With no idea what to do, I went over and bartered with a man to borrow his cellphone to make a phone call (for which I certainly overpaid). Somehow, about a half hour later, a small Indian man named Mukesh pointed at me and said “Davis.” If figured if he knew my name, he must be the guy. And so the adventure began – the adventure to Bagru.
The ride from Jaipur to Bagru is 45 minutes of pure absurdity. I use the word “absurd” carefully here, as many have used it to before describe India. I found myself constantly double-taking things passing by: donkeys carrying people, people carrying donkeys, roaming dogs, cows, and pigs, children bathing in sewers, no rules of the road, constant honking horns (they are more of a form of communication), and anything and everything carried on motorcycles.
I was immediately opened up to the fact that India is organized chaos. But the beauty is there, quietly hiding beneath the chaos, and that was what kept me grinning the entire way to Bagru.

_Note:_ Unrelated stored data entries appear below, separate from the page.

[DFT (PBEsol)] Zr3CN [Imm2]: bulk modulus = 180 GPa
[r2SCAN meta-GGA] Ti₂CO [No. 123]: bulk modulus = 255 GPa
[PET-OMat-S (machine-learned potential)] IrPtTe₆ [No. 148]: bulk modulus = 68 GPa
[r2SCAN meta-GGA] NbCo₃ [No. 166]: bulk modulus = 260 GPa
[r2SCAN meta-GGA] LaYCd₆ [No. 123]: bulk modulus = 61 GPa
[MACE-MPA-0 (machine-learned potential)] Nb₅S₂ [No. 139]: bulk modulus = 99 GPa
[PET-OMat-S (machine-learned potential)] V₅Se₂S₂ [No. 12]: bulk modulus = 103 GPa
[PET-OMat-S (machine-learned potential)] MoRuAl [I4mm]: bulk modulus = 211 GPa
[vdW-DF-cx] Sr3InO [Pm-3m]: bulk modulus = 43 GPa
[r2SCAN meta-GGA] RhNiGe [No. 216]: bulk modulus = 184 GPa
[PET-OMat-S (machine-learned potential)] ordered Hf₀.₂₅Zr₀.₇₅CoNiZn [No. 215]: bulk modulus = 144 GPa
[DFT (PBEsol)] MgTaNi₂ [No. 123]: bulk modulus = 116 GPa
[r2SCAN+D3(BJ)] ZrTiVSe₆ [No. 8]: bulk modulus = 34 GPa
[SevenNet-0 (machine-learned potential)] ordered Mg₀.₈Zn₀.₂Cu [No. 123]: bulk modulus = 78 GPa
[DFT (PBEsol)] CrMn₂Ni₅ [No. 139] (remark: doubtful): bulk modulus = 198 GPa
[DFT (PBEsol)] Mg₄IrPtIn₂ [No. 187]: bulk modulus = 92 GPa
[SevenNet-l3i5 (machine-learned potential)] Ba₄ZnAg₃Pb₄ [No. 44]: bulk modulus = 32 GPa
[Stillinger-Weber (force field)] Zn6S5Te [C2]: bulk modulus = 79 GPa
[HSE06 hybrid DFT] ordered Cs₀.₅K₀.₅TlSe₂ [No. 97]: bulk modulus = 18 GPa
[MACE-MPA-0+D3(BJ) (machine-learned potential)] Al₁₁InP₂Sb₁₀ [No. 38]: bulk modulus = 63 GPa
[PET-OMat-S (machine-learned potential)] CaHgBr₂ [No. 166] (remark: doubtful: it relaxed to a cell whose proportions differ from the given one's by over 8%): bulk modulus = 5 GPa
[PET-OMat-S (machine-learned potential)] CoSbO₄ [No. 15]: bulk modulus = 46 GPa
[PET-OMat-S+D3(BJ) (machine-learned potential)] MgCd3ZnTe5 [R3m]: bulk modulus = 40 GPa
[SG4] Ga₂Se₂Te [No. 109]: bulk modulus = 22 GPa
[PET-OMAD-S (machine-learned potential)] Sn₂SiSe₂S₂ [No. 8]: bulk modulus = 25 GPa
[PET-MAD-S 1.6 (machine-learned potential)] ordered W₀.₅Mo₀.₅PSb [No. 8]: bulk modulus = 140 GPa
[PET-OMat-S (machine-learned potential)] HfZrTiNi [I4/mmm]: bulk modulus = 116 GPa
[SevenNet-l3i5 (machine-learned potential)] V₁₂AlSn₃ [No. 202]: bulk modulus = 156 GPa
[DFT (PBEsol)] Ti5ZnSb2 [I4/mcm]: bulk modulus = 129 GPa
[SevenNet-l3i5 (machine-learned potential)] TiV3 [P4/nmm]: bulk modulus = 152 GPa
[DFT (PBEsol)] NbCoAl [No. 62]: bulk modulus = 175 GPa
[PET-OMat-S (machine-learned potential)] La₂PtAs₂ [No. 194]: bulk modulus = 84 GPa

Now, I have almost been here a week. I am living moment to moment; some are hard, difficult, and lonely – others lead me to joy, adventure, and curiosity. Since I am often alone, I find my mind wandering and thinking more than ever. In contrast, at school I was always surrounded by friends and academics to occupy my firing synapses. I never know what the next day, hour, or minute will bring. Now my best friend, and worst enemy, are my thoughts. At any given point I am thinking:
What’s next? Am I doing things right? Am I being respectful? When am I eating next? Beer. There’s no beer. I feel good. Stay focused. Go with the people. Live with them. Learn from them. What’s my mom doing right now? I miss my mom. Wow, that smells funky. I like it. Is my heart racing? I’m sweaty. Still need to workout. Hindi is a hard language. People are nice. I don’t understand anything. Anything. There’s a lizard on my ceiling staring at me. I wonder if he knows I am foreign. I must learn more about Hinduism. Pigs outside. Shh. Beautiful textiles. Go do something.
And the thoughts continue. I am trying to pull away from the chaos and constant noise of my thoughts, and I think work is helping with that. As I learn more about Bagru Textiles, my thoughts have become more productive and satisfactory. I had my first skype with a client yesterday; slowly but surely I am pushing myself to find innovative ideas and contribute something positive to this business and community. As each day goes on, I am becoming more and more comfortable in a place that is far from normalcy and routine. For now, I am taking it all in.